ACCOUNTING: Activity-based Costing – Beware the Pitfalls


Recent Gauteng Business News

“Judging by the number of customer enquiries about it, we appear to be in the middle of another wave of enthusiasm for activity-based costing (ABC),” says Kevin Phillips, MD of idu Software. In theory, ABC is a powerful analytical tool for helping businesses understand exactly what makes them tick. But is the insight delivered worth the extra cost of implementation? Although our software will always support ABC as long as there are customers for it, I’m not convinced that the cost/benefit analysis shows the same results for all.

If ABC is done properly, it helps organisations identify which of their products, clients and activities are most (and least) profitable, and which costs are unnecessary. Resources can then be allocated more efficiently to boost profitable activities and eliminate unprofitable ones.

This is a great idea; much like “let’s have a baby!” is a great idea for many couples. But while there are undeniable rewards, they are not always easy to measure; and in both cases it’s a high-maintenance investment that can take a long time to deliver returns.

The first step in implementing ABC is to identify the activities of the business, which can cost six months of expensive consultancy time all on its own. You have to take your business apart to analyse exactly how it works. Then you have to make decisions about how to allocate the costs of activities to different products, services or customers.

For example, let’s say your marketing department takes a stand at a trade show. Apart from the salaries of the people involved in planning and staffing the stand, there will be invoices for the rental of space, for constructing the stand, for printing brochures or making promotional videos, and so on. How do you allocate these costs to products, services or customers? It’s not going to be easy, and at some point someone is probably going to have to make an arbitrary decision or estimate.

The same problem occurs all the way along the line. How do you allocate the costs of negotiating with suppliers? Updating databases? Training? One of the key dangers in this process is that you end up with incredibly complex systems and processes, which are expensive to administer and create yet another potential source of bottlenecks and errors.

Then there’s the sticky problem of how to sustain ABC once it’s been implemented. There’s no point at all in budgeting by activity if you don’t also keep accounts by activity: budget spend must be correlated with actual spend or the whole exercise is pointless.
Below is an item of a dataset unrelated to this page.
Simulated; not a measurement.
{"formula": "AcPdBr", "space_group": "P-3m1", "property": "refractive index and optical absorption", "method": {"name": "r²SCAN+rVV10 by independent particles, moved to HSE06's gap, without excitons, local fields, phonons or spin–orbit coupling", "program": "dft", "known_error": "In our tests on 54 crystals with direct gaps over 1.2 eV, it missed the refractive index measured below the gap by 3% on average, while Abbe numbers were about a quarter too high, and absorption near the edge was often only half the measured."}, "notes": ["Local fields would lower the index and the absorption most for light polarised perpendicular to its layers. In our tests on four layered semiconductors, that index less the one within the layers was 0.2 to 0.6 too high, so a large birefringence may be half the real one, and a small one many times too small or of the wrong sign.", "The onsets share the error of HSE06's gap. In our tests on nine compounds of Pd, Pt or Ir without moments, none an oxide, fluoride or chloride, HSE06 missed the measured gap by 0.3 eV on average, either way.", "Coordinates of k are in the reciprocal axes of the conventional cell."], "caution": "The crystal's structure or ground state is in some doubt; see the notes after the results.", "values": {"refractive_index_at_long_wavelengths": 4.02, "electronic_permittivity": 16.1, "refractive_index_at_589_nm": 2.48, "refractive_index_at_589_nm_by_polarisation": {"across c": 2.54, "along c": 2.61}, "birefringence_at_long_wavelengths": 1.577, "birefringence_at_589_nm": 0.07, "abbe_number": null, "onset_of_direct_absorption_at_1_per_μm_eV": 0.81, "onset_above_band_gap_eV": 0.07, "onset_of_direct_absorption_at_10_per_μm_eV": 0.84, "direct_absorption_at_589_nm_per_μm": 37, "efficiency_of_an_ideal_solar_cell_0.5_μm_thick_by_direct_absorption_percent": 22.8}, "structure": {"cell": {"a": 4.497, "c": 10.797}, "sites": [["Pd", "2d", "1/3", "2/3", 0.0307], ["Ac", "2c", 0, 0, 0.1854], ["Br", "2d", "1/3", "2/3", 0.6366]], "relaxed_in": "r²SCAN+rVV10", "starting_structure": "a calculated one from the Alexandria database"}, "ground_state": {"method": "r²SCAN+rVV10", "program": "dft", "energy_above_hull_meV_per_atom": 68, "magnetic_order": "none"}, "notes_on_the_results": {"notes": ["Every transition is moved up by 0.06 eV, which makes the least direct gap 0.81 eV, as in HSE06. The band gap in HSE06 is 0.74 eV, and without phonons nothing is absorbed between the two.", "The transition across r²SCAN+rVV10's least direct gap, at a point near k = (0, 0.31, 0.44), is allowed: its Kane energy 2|p|²/m is 1.02 eV, as a mean over polarisations (1.5 across c and 0.12 along c).", "The polarisations' onsets lie close together: their spread, from where one reaches 1 per μm to where all do, is 0.01 eV.", "Up to 8 eV, the mean ε₂, smoothed by 0.1 eV, has 5 peaks, of which the lowest in energy and the most prominent are 25 at 0.9 eV, 15 at 1.5 eV, 7.1 at 3.0 eV and 5.0 at 4.3 eV.", "Light of 589 nm lies above the direct gap, so the index there is the real part of a complex one, which we haven't tested and which can change fast with the wavelength. The mean index doesn't rise from 656 nm to 486, where it is 2.29 and 2.03, so it has no Abbe number.", "Sunlight (AM1.5G) offers 58.3 mA/cm² above the band gap of 0.74 eV, of which a film 500 nm thick on a mirror, with no reflection at its front, absorbs 54.0 by direct transitions. With only the radiative loss of a perfect absorber with that gap, a film's efficiency would be 22.8%.", "Spin–orbit coupling, which is left out, narrows the band gap by 0.05 eV, but hardly changes the least direct one.", "The remaining notes are on the crystal's structure and ground state.", "The crystal's relaxation began in space group C2/m with 6 atoms in the primitive cell, and ended within 0.03 Å of the higher symmetry of space group P-3m1.", "In our tests on compounds of Rh, Ir, Pd, Pt or Au with oxygen or a halogen, so narrow a gap in r²SCAN+rVV10 was typically 45 to 65% narrower than HSE06's, which may itself be too wide."]}, "run_times": {"this_property": ["HSE06 single point with band energies (6 atoms, 72 k-points, bands at 6 k-points): 75 s on 16 vCPUs (Intel Xeon).", "HSE06 single point (6 atoms, 72 k-points): 37 s on 16 vCPUs (Intel Xeon).", "r²SCAN+rVV10 single point with independent-particle optics, 2 runs (6 atoms, 192 k-points): 60 s (1 k-point for the optics, 45 empty bands) and 29 min (68 empty bands, k·p interpolation between the k-points) on 4 vCPUs (Intel Xeon).", "Together these used 2.5 vCPU-hours."]}}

But that is much easier said than done. It means every single invoice has to be allocated to an activity, and frequently to more than one activity – in which case someone has to make a decision about what proportions of the cost are allocated to each activity.

There’s also the hard fact that reality will always undermine your assumptions. Just when you’ve got a clear set of rules and definitions down, something will happen in the world that invalidates them. Then the system will throw up all sorts of exceptions and you’ll have to spend more time explaining them.

The bottom line is: If you implement activity-based costing, will it save you as much as you’re spending? For some organisations it’s been an undoubted success; but just as with babies, it might not be for everyone.